Of course I am sure that Boston would be less than thrilled with the idea of trading players with a team that it deems a conference rival.

CoCo said...

Basically they need to hope some team hires Zeke Thomas as GM and try to sign and trade Joe there?

Bronnt said...

Bret, in regards to 6/28/2006:

I can only imagine a universe in which the Hawks' front office was extremely competent, and instead of making the JJ trade, they had both first round picks in 2006, which were immediately used on Rondo and Roy.

Rondo, Roy, Childress, Smith, and Zaza with Diaw on the bench.
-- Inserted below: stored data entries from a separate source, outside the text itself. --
| compound | space group | method | volume per atom [A^3/atom] | measured |
|---|---|---|---|---|
| YbTe | Fm-3m | rVV10 | 31 | volume 32.25 Å³/atom (diffraction) |
| olivine ZnTm$_2$S$_4$ | - | DFT-LDA | 22 | volume 23.21 Å³/atom (diffraction) |
| CdI2-type VCl$_2$ | P-3m1 | r²SCAN+rVV10 | 21 | - |
| AgIO$_3$ | Pca2$_1$ | DFT-LDA | 14 | volume 15.94 Å³/atom (diffraction) |
| perovskite MnRbF$_3$ | - | r²SCAN0 | 15 | - |
| CdCs$_2$Ge$_3$S$_8$ | P2$_1$2$_1$2$_1$ | BEEF-vdW | 32 | volume 28.32 Å³/atom (293 K, diffraction) |
| B2 ScAg | Pm-3m | vdW-DF-cx | 19 | volume 19.86 Å³/atom (diffraction) |
| KYbSiS4 | P21 | r²SCANh | 24 | volume 24.10 Å³/atom (298 K, diffraction) |
| fluorite-type LuH$_2$ | Fm-3m | HSE | 11 | volume 10.62 Å³/atom (diffraction) |
| AgHf | P4/nmm | PBE+D3 | 19 | - |
| SbSeI | Pnma | HSE06+D3 | 29 | volume 31.15 Å³/atom (diffraction) |
| Tl$_2$O$_3$ | Ia-3 | r²SCAN+rVV10 | 15 | volume 14.61 Å³/atom (diffraction) |
| RbSb | P2$_1$2$_1$2$_1$ | r²SCANh | 43 | volume 42.17 Å³/atom (diffraction) |
| InLa$_4$SbS$_9$ | P4$_1$2$_1$2 | HSEsol | 24 | volume 24.90 Å³/atom (293 K, diffraction) |
| Mg$_{10}$Si$_3$O$_{18}$H$_4$ | Pnn2 | revPBE | 9 | volume 8.94 Å³/atom (diffraction) |
| Sn$_4$Ni$_3$ | C2/m | r²SCAN+D4 | 18 | volume 17.86 Å³/atom (diffraction) |
| PtGd | Pnma | PBE0 | 23 | volume 22.25 Å³/atom (diffraction) |
| TaCaO$_2$N | Pmc2$_1$ | GGA-PBEsol | 12 | - |
| C15 Co$_2$Ta | Fd-3m | r²SCAN | 13 | volume 12.59 Å³/atom (diffraction) |
| In$_4$P$_6$S$_{18}$ | P2$_1$/c | optB86b-vdW | 22 | volume 22.39 Å³/atom (diffraction) |
| calomel (HgCl) | - | vdW-DF3-opt2 | 27 | volume 27.35 Å³/atom (diffraction) |
| B2 OsTi | - | r²SCAN | 15 | volume 14.47 Å³/atom (diffraction) |
| rock salt LiBr | Fm-3m | DFT-LDA | 19 | volume 20.81 Å³/atom (diffraction) |
| Re3B | Cmcm | vdW-DF2 | 13 | volume 12.21 Å³/atom (diffraction) |
| Al$_2$Li$_3$ | R-3m | GGA-PBEsol | 16 | - |
| cubic Laves phase Co$_2$Sc | - | GGA-PBE | 14 | volume 13.63 Å³/atom (diffraction) |
| CuSe$_3$Br | Pmna | optB86b-vdW | 25 | volume 24.80 Å³/atom (diffraction) |
| ZnDyCsTe$_3$ | Cmcm | GGA-PBE | 38 | volume 35.46 Å³/atom (153 K, diffraction) |
| Ta | Im-3m | GGA-PBE | 18 | volume 18.01 Å³/atom (diffraction) |
| NiLuSi$_3$ | Cmmm | vdW-DF3-opt2 | 16 | - |
| V$_4$AlS$_8$ | F-43m | SCAN | 17 | - |
| SmK$_3$As$_2$S$_8$ | C2/c | revPBE+D3 | 26 | volume 27.49 Å³/atom (220 K, diffraction) |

1. trigonal Ge2Bi2Te5, neutral Ge(i), 36 atoms/cell: rev-vdW-DF2 theoretical largest energy gap near the Fermi level 0.487 eV, theoretical HOMO-LUMO energy gap ΔE_HL 0.000 eV
2. 1T-stannic sulfide, neutral S(i), 27-atom simulation cell, +1% equibiaxial strain parallel to (0001): HSE06@PBE theoretical largest energy gap near the Fermi level 1.206 eV, theoretical HOMO-LUMO energy gap ΔE_HL 1.206 eV [expt.: SnS2 (P-3m1): band gap = 2.1 eV (n-type)]
3. MoSTe (Cm, monoclinic), neutral Vac(S) (site 2 of 3), 27 atoms/cell: PBE0@PBE theoretical largest energy gap near the Fermi level 1.408 eV, theoretical HOMO-LUMO energy gap ΔE_HL 1.408 eV
4. GaAlO3 (Cc, monoclinic), neutral Ga(Al), 30 atoms/cell: HSE06@PBE theoretical largest energy gap near the Fermi level 5.091 eV, theoretical HOMO-LUMO energy gap ΔE_HL 5.091 eV [expt.: GaAlO3 (alloy, R-3c): band gap = 6.45 eV (film, XPS energy-loss onset)]
5. Ag2SiTeO6 (R3, rhombohedral), Ge(Si), 1/4 substitution: HSE06@PBE (remark: doubtful) theoretical largest energy gap near the Fermi level 2.104 eV
6. SnSi7C8 (P3m1), In substituting for Si (site 5 of 7), 14.3% In: rSCAN (remark: doubtful: the cells may be in different spin or electronic states, so their differences needn't come from the stated change) theoretical largest energy gap near the Fermi level 0.301 eV
7. SiGeO4 (Pnc2, orthorhombic), Ga(Ge), 1/4 substitution: revPBE+D3(BJ) theoretical largest energy gap near the Fermi level 2.793 eV, theoretical HOMO-LUMO energy gap ΔE_HL 0.000 eV
8. anhydrous lithium hydroxide (LiOH), neutral Vac(Li) in a sheet, 24 atoms/cell: PBE+D3(BJ) theoretical largest energy gap near the Fermi level 3.665 eV, theoretical HOMO-LUMO energy gap ΔE_HL 0.779 eV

Simulation summary

HSE06 ΔSCF on r2SCAN geometries gives an O atom (neighbours Ga at 1.84 Å (which has 4 O), Zn at 1.94 Å (4 O), In at 2.08 Å (5 O); 3.29 Å from the defect) at an O vacancy (charge 0; the missing O was bonded to 1 In, 1 Ga and 1 Zn; nearest metals Zn at 1.6 Å, Ga at 1.8 Å, In at 2.5 Å, Zn at 2.6 Å and In at 3.1 Å) in InGaZnO4 (amorphous, low density, 5.24 g/cm³) (remark: not checked against measurements; a learned potential made the glass) a core-level O 1s binding-energy shift (relative to its element's mean in the defect-free film) of -0.13 eV.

{"compound": "elementary step H₂(ads) + I(ads) → HI(ads) + H(ads) on Mo(111)", "method": "RPBE//rev-vdW-DF2", "remark": "not checked against measurements", "surface reaction energy ΔE, each adsorbate in its own cell [eV]": 1.55}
According to HSE06+D3(BJ), Hf$_{3}$S$_{4}$Te$_{2}$ (C2/m, No. 12) (biaxial ε$_{∥}$ = +2%, (100) plane) has a mean atomic volume of 25 A^3/atom. According to r²SCAN, NaPrSe$_{2}$ (R-3m, No. 166) has a mean atomic volume of 28 A^3/atom. According to r²SCAN, ZrNiZnAl (P-6m2, No. 187) has a mean atomic volume of 15 A^3/atom. At the r²SCAN level, Zn$_{3}$Zr$_{2}$TiN$_{6}$ (C2/m, No. 12) shows a mean atomic volume of 11 A^3/atom.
1. CaCsHF2 in P4/mmm: r2SCAN0 calculated largest eigenvalue gap in the neighborhood of the Fermi level 6.618 eV, calculated HOMO-LUMO gap 6.618 eV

DFT results

Crystal; Symmetry; Method; Remark; Formation energy [eV per atom]
LaTiAl2O6; P-3m1, no. 164; MACE-MPA-0 (machine-learned potential); -; -3.02
K2N2F; C2/m, no. 12; r²SCAN; -; -1.28
NbVNi8; Pmmm, no. 47; r²SCAN; -; -0.06
K2SrCd2Te4; C2/m, no. 12; GGA-PBEsol; -; -0.93
MgZn3S2Se2; Cmm2, no. 35; r²SCAN; -; -1.07
PtCo8; I4/mmm, no. 139; GAM; doubtful: it includes the strain energy of another functional's geometry; -0.01
B5AlN4P2; R3, no. 146; r²SCAN; -; -0.67
FeWP2; P-6m2; GGA-PBEsol; -; -0.51
Fe6Co2PtNi; P4mm; GGA-PBEsol; -; -0.02
MnFePtNi; Pmmm, no. 47; BLYP; doubtful: it includes the strain energy of another functional's geometry; -0.16
Co2WGe3; P-4m2; MACE-MPA-0 (machine-learned potential); -; -0.07
Sr2InBi5; Cmmm, no. 65; BLYP; -; -0.42
KBiSe2; P4/mbm, no. 127; r²SCAN; -; -0.60
NaAu3VTe4; P-43m, no. 215; rMS-RPBEl; -; -0.29
NbRuCoIr; F-43m, no. 216; HSE; doubtful: it includes the strain energy of another functional's geometry; -0.13
C7H5N3S6; P-1; r²SCAN+D3(BJ); -; 0.20
Ag2TiWO6; R3; DFT-LDA; doubtful: it includes the strain energy of another functional's geometry; -2.02
ordered Sn1.5Si1.5C2; Imm2, no. 44; vdW-DF2; doubtful: it includes the strain energy of another functional's geometry; 1.02
SrPdSn4; Cmcm, no. 63; PET-OMAD-S (machine-learned potential); -; -0.52
PbB2F8; P-3m1; rev-vdW-DF2; -; -2.81
VSnPtTe6; Cm; MACE-MPA-0 (machine-learned potential); -; -0.29
Nb15Ga; Pm-3m, no. 221; MACE-MPA-0 (machine-learned potential); -; -0.04
MgHg4Zn3Se8; P3m1, no. 156; HSE; -; -0.63
C12H10Cl2ZnN2O4; P-1, no. 2; r²SCAN+rVV10; doubtful: it includes the strain energy of another functional's geometry; -0.46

{"formula": "ordered Zn0.5Hg0.5Se", "sg": "Cm", "xc": "r²SCAN", "lattice parameter a [Å]": 15.46, "unit cell dimension b [Å]": 4.159, "cell parameter along the c axis [Å]": 7.269, "calculated density [g/cm3]": 6.781, "average nearest-neighbor distance [Å]": 2.512, "angle between the a and c axes of the conventional cell [degrees]": 117.4}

DFT results

Q: What does r2SCAN meta-GGA give for the (100) surface of PtGeSe in Pca21 (ending in GeSe over Pt)?
A: The γ_surf is 1.1 J/m^2.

Then this super-competent front office goes on to take players like DaeQuan Cook, Marc Gasol, George Hill, and DeJuan Blair, despite never having a good draft position. I much prefer it to this universe.

jrauch said...

Deciding to pick the #1 3 point shooter in the Ukraine rather than DeJuan Blair in last year's second round was inexcusable.

rbubp said...

Bronn, the problem is the only front office in existence that presently seems to do THAT well is Oklahoma City. I'm sure everyone here knows what a crapshoot the draft is; it's more expensive but ultimately a lot easier to predict if the free agency route is used along with the draft.

There's not a team out there that hasn't made bad FA decisions and bad draft picks. So the Spurs got Blair; they also locked up Richard Jefferson in a move that was about as dumb as I've seen that franchise ever make.

It happens.

Anonymous said...

The Jefferson signing seems dumb now that it didn't work out. At the time everyone was putting the Spurs back in the finals with that move. If you saw that flop coming then more power to you.

The Spurs in my mind have gotten more personnel decisions right than just about any team in the league. Their drafts have always been late in the first round yet they come away with Tony Parker, Manu Ginobli, and George Hill. Not a surprise that they picked Blair and he played well for them in my mind.